Seymour Shifrin

Discipline: Composing

Based In: Natick, MA

Year at Millay: 1977

Awards/Honors: Award Winner, Horblit Award, Boston Symphony Orchestra, Boston, MA (1963); Fellow, Music Composition, Guggenheim Fellowship, The John Simon Guggenheim Memorial Foundation, New York, NY (1959, 1956); Fulbright Grantee to France, Musical Instrument Training, Fulbright US Student Program (1951).

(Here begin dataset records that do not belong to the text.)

Calculated properties

Calculations on an O atom (bonded to 1 In and 2 Ga at 1.80 to 2.15 Å) in amorphous indium gallium zinc oxide with an atomic ratio of In:Ga:Zn = 2:2:1 (melt-quench model no. 5, without defects) with r2SCAN (remark: such values missed their lab check; a learned potential made the glass) yield a quadrupole coupling C_Q of ¹⁷O of 5.20 MHz and a field-gradient asymmetry η of 0.21.

Calculations on the reaction Mo(NMe2)3* + H2 → MoH(NMe2)2* + HNMe2 on amorphous Si3N4 with 4.3 NH2 and 4.3 NH per nm², carrying the product of N-H* + Mo(NMe2)4 → N-Mo(NMe2)3* + HNMe2 (1.16 nm² cell, gas at 10 Pa) with transition-state theory on ωB97M-V//r2SCAN+rVV10 (remark: not checked against measurements; its edge-sharing tetrahedra may be unusually reactive; one patch of a glass that a learned potential made; the reference surface relaxed to a lower form; the slab has a lower form) yield a Arrhenius activation energy of the reaction from the adsorbed state (250 °C) of 0.85 eV, a log10 of the rate constant of the reaction from the adsorbed state in s⁻¹ (250 °C) of 5.0 and a log10 of the reaction probability per collision (250 °C) of -12.4.

Calculations on the band of the bend of GeH bonded to B, Ge and two Si (2 modes per cell) at the reacting site after the step BH3(g) + H* → BH2* + H2(g) (at a surface Ge atom next to Ge) on (2×1) phase of H-covered Si(001) (slab model with a cell area of 2.4 nm²) with PBEsol (remark: not checked against measurements; the product may have lower forms) yield an infrared intensity (per cell, field normal to the surface) of 0.9 km/mol.

With r2SCAN-D4//ωB97X-D3(BJ), we obtain for the gas-phase dissociative ionization e⁻ + TeH(SMe) → Te(SMe)⁺ + H + 2 e⁻ (remark: not checked against measurements; a ground state's spin is unsure) a thermochemical threshold energy at 0 K of 10.55 eV.

Calculations on an isolated H⁰–B⁰ atom pair (lowest electronic state found, head-on collision, vs. center-of-mass energy) with scalar-relativistic CCSD(T) (remark: not checked against measurements) yield a distance of closest approach (at 1000 eV) of 0.0550 Å.

Calculations on the magnesium–vacancy pair moving on the gallium sublattice in beta-gallium(III) oxide (path: the lowest for long-range travel along one line, charge -4) with r2SCAN (remark: the pair may not be bound; not checked against measurements) yield a migration barrier of 2.00 eV.

With PBEsol on r2SCAN+rVV10 geometries, we obtain for a freestanding HfO2 membrane with (001) faces and 6 cation layers, derived from the polar oIII polymorph (Pca2_1) (polar axis: c, positive face: 2 F⁻ added per cell, negative face: 2 × (O → F) per cell, cell area: 26 Å², face labels: by as-cut polarization) (remark: not checked against measurements; the film left that phase as it relaxed, and what it became depends on the search; rough, as the bare film leaves this phase) an energy change from the bare film (per pair of charges put on the faces, taking up HF and giving off H2O, negative if favorable) of -2.697 eV.

Calculations on an N dangling bond (backed by three Ga) with O in place of the N near the interface of Al2O3 on GaN(0001) (depth 1.2 Å in the GaN, N-polar (000-1) face against Al2O3, interface 2) with HSE06 (remark: one site in one model; not checked against measurements) yield a passivation reaction energy (negative if exothermic) exchanging atoms with O2 molecules and N2 molecules (Fermi level at mid-gap of GaN) of -4.12 eV.

With rev-vdW-DF2, we obtain for Mo((CH3)3CN)2(C2H5)Cl adsorbed on Mo(110) (remark: a bond is so stretched that an adsorbate may be little more than its pieces; some starts fell apart, so it may be short-lived) a shortest bond from adsorbate Mo to surface Mo of 2.58 Å, a shortest bond from adsorbate H to surface Mo of 2.16 Å, a shortest bond from adsorbate N to surface Mo of 1.99 Å, a shortest bond from adsorbate Cl to surface Mo of 2.48 Å, a Mo-C bond length within the adsorbate of 2.18 Å and a longest C-C bond length within the adsorbate of 1.54 Å.

Calculations on the reaction Ga-O + H2 → Ga-H + H-O of one molecule with one Ga-O bond in non-crystalline InGaZnO4 (at one 1.84 Å bond picked for a low product, with the attacked Ga bonded to 4 O, and the leaving O to 2 Ga and 1 Zn at angles of 89° and 96° to the bond, with the molecule beside it, before it reacts) with r2SCAN+rVV10 (remark: a learned potential made the glass) yield a distance from the attacked Ga to the leaving O of 1.89 Å, a distance from the attacked Ga to the molecule's attacking H of 2.13 Å, a distance from the molecule's attacking H to the transferred H of 0.76 Å and a distance from the leaving O to the transferred H of 2.19 Å.

Calculations on the decomposition of surface-bound SiBr2N(CH3)2 to surface-bound N(CH3)2 and SiBr2 on silicon-terminated TaSi2(10-12) with optB88-vdW//rev-vdW-DF2 (remark: not checked against measurements) yield a reaction energy (each species adsorbed separately) of 0.21 eV.

Calculations on phosphorus impurity at the CSL Σ3 (112)[1-10] symmetric tilt boundary in face-centred cubic iridium (A = 0.72 nm² per solute) with RPBE (remark: only its sign in r2SCAN was checked against measurements) yield a Rice-Wang change in the work of separation per solute atom (negative if embrittling) (solute at its most stable site on either fracture surface) of -2.34 eV.

Calculations on Sc segregated at the fcc Cu Σ5 (310)[001] symmetric tilt GB (taking the place of copper atoms, 1.24 solute atoms per square nanometre) with r2SCAN + Landauer transport (remark: this method missed its lab check on pure metals' clean boundaries; may not be converged) yield a specific resistance added to the clean boundary's of 0.070 fΩ m², a specific resistance of 0.222 fΩ m², a mean electron reflection probability of 20.3 % and a Landauer conductance per area of 0.9127 ×10¹⁵ S/m².

With ωB97M-V//ωB97X-D3(BJ), we obtain for the gas-phase reaction Zn(C2H5)2 + N2H4 → Zn(NH2NH)(C2H5) + C2H6 (remark: this method missed its lab check on activation energies) an activation enthalpy at 298 K (from separated reactants, singlet path) of 96.0 kJ/mol.

With optB88-vdW//rev-vdW-DF2, we obtain for CH3CHC/γ-TiAl(110) (Al-terminated) (remark: the same calculation in rev-vdW-DF2 missed its lab check) a formation energy (against CH4(g) and H2(g)) of 2.50 eV.

With HSE06 ΔSCF on r2SCAN+rVV10 geometries, we obtain for a C atom (in C6H16HfN2; bonded to 3 H and N; one of 2 alike) of the adsorbed product of the step O-Hf(NEtMe)3* + H → O-Hf(NEtMe)2* + HNEtMe (earlier: Hf(NEtMe)4 binds at O-H and loses NEtMe as HNEtMe) on α-cristobalite SiO2(101) with 4.9 Q³ silanols/nm² (0.61 nm⁻² coverage) (remark: not checked against measurements; the product may have lower forms) a core-level C 1s binding-energy shift (relative to C bonded to 3 H and N in gaseous Hf(NEtMe)4) of 0.13 eV.

With PBEsol, we obtain for the band of the S-C stretch of CH2 bonded to C and S (mixed with the skeletal bend at Ru bonded to 9 Ru and S; one mode per cell) at the reacting site after the step EtSH → SEt* + H* (EtSH dissociates at a bond to H) on bare Ru(0001) (1.0 nm² cell) (remark: not checked against measurements; the product may have lower forms) an infrared intensity (per cell, field normal to the surface) of 1.9 km/mol.

Calculations on the Ir_Ge defect in diamond-cubic germanium [Fd-3m] (total magnetization (μB): 1 for q = 0, 0 for q = -1) with HSE06 (remark: the spin is unsure; such values missed their lab check) yield an emission width at 0 K (electron capture at charge 0) of 0.09 eV and an emission width at 0 K (hole capture at charge -1) of 0.10 eV.

With rev-vdW-DF2 on r2SCAN+rVV10 geometries, we obtain for one triplet O2 molecule in fluorine-doped silicate glass (SiOF) with 7 at% F (Si36F8O68 supercell) (remark: not checked against measurements; the glass is a bond-switching model; the search can miss sites where the gas takes an electron or reacts; in some cells the top is approximate, as no saddle converged) a barrier to permeation (highest point of the easiest path through the glass, relative to the free gas, median over 5 cells) of 0.42 eV and a barrier to diffusion (highest point of the easiest path through the glass, relative to the lowest site, median over 5 cells) of 0.69 eV.

Calculations on the product complex for the gas-phase abstraction reaction TaCl5 + SiCl3 → TaCl4 + SiCl4 (multiplicity = 2) with ωB97M-V//ωB97X-D3(BJ) (remark: not checked against measurements; strong spin-orbit coupling is left out) yield an enthalpy at 298 K relative to the separated reactants of -111.8 kJ/mol.

Calculations on the first intermediate in the aqueous cleavage of the Si-H bond of Si(OH)F2-H by OH⁻ (3 further explicit waters, etchant at 1 mol/L, associative path; at this point: adduct) with ωB97M-V/SMD//B3LYP-D4 yield a Si-H Wiberg bond order (bond to the leaving group) of 0.81, an intrinsic atomic orbital charge on the central Si of 1.72 e and an intrinsic atomic orbital charge on the leaving H of -0.26 e.

With harmonic transition-state theory on rev-vdW-DF2, we obtain for the reaction Rh(CH3)(PF3)2* + H* → Rh(PF3)2* + CH4* on the Al/Rh-terminated RhAl(110) surface (remark: this method missed its lab check on barriers) a log10 of the forward rate constant in s⁻¹ (200 °C, per site at unit coverages) of 8.3, a log10 of the forward rate constant in s⁻¹ (300 °C, per site at unit coverages) of 9.2, a log10 of the forward rate constant in s⁻¹ (400 °C, per site at unit coverages) of 9.8 and a log10 of the backward rate constant in s⁻¹ (300 °C, per site at unit coverages) of 0.5.

Calculations on a surface N atom (bonded to 3 Al, and to Al of the adsorbate; 1.7 Å below the adsorbate-free surface's top heavy atom) beside the adsorbed product of the step N-H* + AlEt3 → N-AlEt2* + C2H6 on AlN(10-10), with one NH2 on each top Al and one H on each top N (coverage 1.08 per nm²) with r2SCAN+rVV10 (remark: the product may have lower forms) yield a shortest bond length N-Al of 1.88 Å, a longest bond length N-Al of 1.90 Å and a bond length N-Al (to the adsorbate) of 1.96 Å.

Calculations on the ion-pair process e⁻ + ZnCl2(PH3) → [ZnCl2]⁻ + [PH3]⁺ + e⁻ (gas phase) with PBE0-D3(BJ)//ωB97X-D3(BJ) (remark: not checked against measurements) yield a thermochemical threshold energy at 0 K of 9.04 eV.

Calculations on the Si_F defect in rhombohedral aluminium fluoride with DD-RSH-CAM (remark: a charge may not be stable; the host's gap may be too wide) yield a transition level above valence band (-2/-3) of 13.23 eV and a transition level below conduction band (-2/-3) of 2.28 eV.

Calculations on gaseous Zn(O2CH) (name: (formato)zinc) with ωB97M-V//ωB97X-D3(BJ) (remark: not checked against measurements) yield a vertical ionization energy of 8.47 eV, an adiabatic ionization energy of 8.25 eV, a vertical electron affinity of 1.47 eV, an adiabatic electron affinity (the anion is rearranged) of 1.96 eV and an anion vertical detachment energy (the anion is rearranged) of 2.68 eV.

Calculations on the reaction H* + H* → H2(g) (recombinative desorption) at the two atoms of one dimer (Ge-H and Ge-H) on otherwise adsorbate-free Si(001)-(2×1) (2.36 nm² simulation cell) with r2SCAN+rVV10 (remark: other bonds change too; the surface rearranged as it relaxed) yield a H-H distance at the transition state (a bond that the reaction forms) of 1.08 Å, a Ge-H distance at the transition state (a bond that the reaction breaks, shorter of two) of 1.70 Å, a Ge-H distance at the transition state (a bond that the reaction breaks, longer of two) of 1.98 Å and a lower bound on the transition state's imaginary frequency of 1162 cm-1.

With r2SCAN ΔSCF on HSE06 geometries, we obtain for a Ge atom (bonded to 3 O at 1.75 to 1.77 Å and 1 Ge at 2.43 Å; 0.2 Å into the amorphous GeO2 from the interface) in a stack of GeO2 on Ge(001) (model 2) (remark: atoms' shifts narrowly missed their lab check; one small model of the interface; includes this model's interface dipole) a core-level Ge 2p binding-energy shift (relative to the mean line inside the Ge) of 1.36 eV.

With B2GP-PLYP-D3(BJ)//ωB97X-D3(BJ), we obtain for the dipolar dissociation (DD) channel e⁻ + InCl(NH3) → Cl⁻ + [In(NH3)]⁺ + e⁻ (gas phase) (remark: not checked against measurements) a thermochemical threshold energy at 0 K of 5.92 eV.

Calculations on the Cl_i defect in cubic indium(III) phosphide [F-43m] (in the lowest-energy configuration along its migration path) with PBEsol (remark: the same calculation in r2SCAN missed its lab check) yield a lowest principal value of the elastic dipole (positive if it expands the crystal) (charge +1, Fermi level at the valence band top) of 5.6 eV, a middle principal value of the elastic dipole (positive if it expands the crystal) (charge +1, Fermi level at the valence band top) of 7.1 eV and a highest principal value of the elastic dipole (positive if it expands the crystal) (charge +1, Fermi level at the valence band top) of 18.2 eV.

Calculations on molybdenum replacing aluminum at a Σ5 (310)[001] symmetrical tilt boundary in CsCl-structured RuAl (3.55 solutes per nm² of boundary) with LAK + Landauer transport (remark: the same calculation in r2SCAN missed its lab check on pure metals' clean boundaries; the solute hardly binds there; the solute's site lies off the boundary plane; may not be converged) yield a specific resistance added to the clean boundary's of 0.13 fΩ m², a specific resistance of 2.70 fΩ m², a mean electron reflection probability of 77.9 % and a Landauer conductance per area of 0.2880 ×10¹⁵ S/m².

Calculations on a MoS2 multilayer (N = 4) with the atomic-plane sequence AbA CaC AbA BcB (stacking sequence read from the bottom up, capital letters denote anions) with HSE06 on r2SCAN+rVV10 geometries (remark: not checked against measurements) yield a valence band maximum relative to the vacuum above (at Γ) of -5.839 eV, a share of the valence band maximum on layer 1 from the bottom of 8 %, a share of the valence band maximum on layer 2 from the bottom of 32 %, a share of the valence band maximum on layer 3 from the bottom of 45 %, a share of the valence band maximum on layer 4 from the bottom of 16 % and a conduction band minimum relative to the vacuum above (at K) of -4.319 eV.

Calculated properties

According to r2SCAN meta-GGA, Ga7PAs6 (R3m) has a formation energy of -0.46 eV per atom. According to CAM-B3LYP, Mg1 O2 (No. 58) has a calculated band gap of 9.38 eV. Experiment gives Mg1 O2 (Pa-3) an optical gap of 4.41 eV (nanostructure, UV-Vis absorption). At the r2SCAN meta-GGA level, Ti2VZn (P4/mmm) shows a resistivity times mean free path, ρλ (in the basal plane) of 7.168 10⁻¹⁶ Ω m² and a resistivity times mean free path, ρλ (along c) of 14.99 10⁻¹⁶ Ω m². At the revTPSS level, Au2 Ba1 Ca1 P2 (No. 164) (remark: doubtful: it includes the strain energy of another functional's geometry) shows a formation energy of -0.87 eV per atom. At the rVV10 level, Hf1 Pt1 Se6 Zr1 (No. 156) shows an elastic constant C33 of 40.54 GPa, an elastic constant C44 of 13.56 GPa and a Poisson's ratio (Hill average) of 0.241. At the r²SCAN+rVV10 level, Ni1 Ru1 Y2 Zn1 (No. 44) (+2% biaxial strain in the (001) plane) shows a volume of 19.2 Å³ per atom. According to rev-vdW-DF2, Al1 Ga4 In1 N1 P5 (No. 8) (remark: doubtful: the gap is so narrow that the bands may be crossed or inverted) has a calculated smallest direct gap of 0.122 eV. At the r2SCAN meta-GGA level, Cs1 K1 Li2 Te2 (No. 164) shows a formation energy of -1.21 eV per atom. At the AM05 level, Ge1 Si6 Sn1 (No. 160) shows a volume of 22.2 Å³ per atom. At the MACE-MPA-0+D3(BJ) (machine-learned potential) level, Hf2 S10 Sn3 (No. 164) (+1.8% shear strain between [11-20] and [0001]) shows an energy relative to the unstrained cell of 0.263 meV/atom and a shear stress of 0.214 GPa. According to GGA-PBEsol, In2 Sb2 Yb1 (No. 164) (on the lattice of YbCd2Sb2) has a density of states within about 0.2 eV of the Fermi level of 0.649 states/eV per atom. At the TASK level, F6 Sr1 Ti1 (No. 166) shows a calculated smallest direct gap of 5.794 eV. According to PET-OMAD-S (machine-learned potential), Cu1 Hf1 Zn1 (No. 71) has a bulk modulus of 117 GPa. At the TASK level, Hg4 S3 Se1 (No. 31) shows a calculated band gap of 0.44 eV. According to HSE06 hybrid DFT, As1 Mg2 P1 Rb2 (No. 99) has a calculated band gap of 2.03 eV. According to GGA-PBEsol, Bi1 La1 O3 (No. 148) (at 2 GPa) (remark: without LO-TO splitting) has a highest zone-center phonon frequency of 543 cm⁻¹. According to GGA-PBEsol, wurtzite-derived MgGeN2 (remark: without LO-TO splitting) has a highest zone-center phonon frequency of 772 cm⁻¹. At the PET-MAD-S 1.6 (machine-learned potential) level, Sc2N (P63mc) (+3.6% biaxial strain in the (11-20) plane) shows an energy relative to the unstrained cell of 26.82 meV/atom and a mean in-plane stress, positive in tension of 7.106 GPa. At the DFT-LDA level, Cd2Zn3S5 (R3m) shows a volume of 20.8 Å³ per atom. At the r²SCAN+rVV10 level, Rb2TaSBr5 (I4mm) shows a volume of 31.1 Å³ per atom. According to r²SCAN+rVV10, Mo1 Si2 Ta1 (No. 25) has a density of states within about 0.2 eV of the Fermi level of 0.510 states/eV per atom, a mean Fermi velocity of 4.643 10⁵ m/s, a Drude plasma energy (mean over directions) of 4.962 eV and a resistivity times mean free path, ρλ (mean over directions) of 11.00 10⁻¹⁶ Ω m². According to MACE-MPA-0 (machine-learned potential), LiAuH2 (R-3m) (-3% uniaxial strain along [11-20]) has a volume of 11.0 Å³ per atom. At the HSE06 hybrid DFT level, C1 K1 N1 (No. 62) shows a volume of 39.6 Å³ per atom. At the HSE06 hybrid DFT level, Ca1 Ge2 Ir1 Ru1 (No. 119) (on the lattice of CaCoRuGe2) (remark: without LO-TO splitting) shows a highest zone-center phonon frequency of 299 cm⁻¹.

Website: https://en.wikipedia.org/wiki/Seymour_Shifrin

Seymour Shifrin (1926–1979) was born in New York City and educated at the High School of Music and Art and at Columbia University; his most influential teachers were William Schuman, Otto Luening, and Darius Milhaud. He taught for many years at the University of California at Berkeley and was Professor of Music at Brandeis University. His commissions include those from the Koussevitsky Foundation, the League of Composers—ISCM, the Fine Arts Foundation, the Fromm Foundation, and the National Endowment for the Arts. He received the Bearns Prize, the Copley Award, the Horblit Award, and Fulbright and Guggenheim Fellowships. His Satires of Circumstance, issued by Nonesuch Records, received the Koussevitsky International Recording Award in 1970. Two years later, Shifrin’s Three Pieces for Orchestra (1958), a Naumburg Award- winning composition, again received the Koussevitsky. Shifrin’s work may also be heard on: Serenade for Five Instruments (1955); String Quartet No. 4; Chronicles (1970); Three Songs (1952), and Five Songs (1979).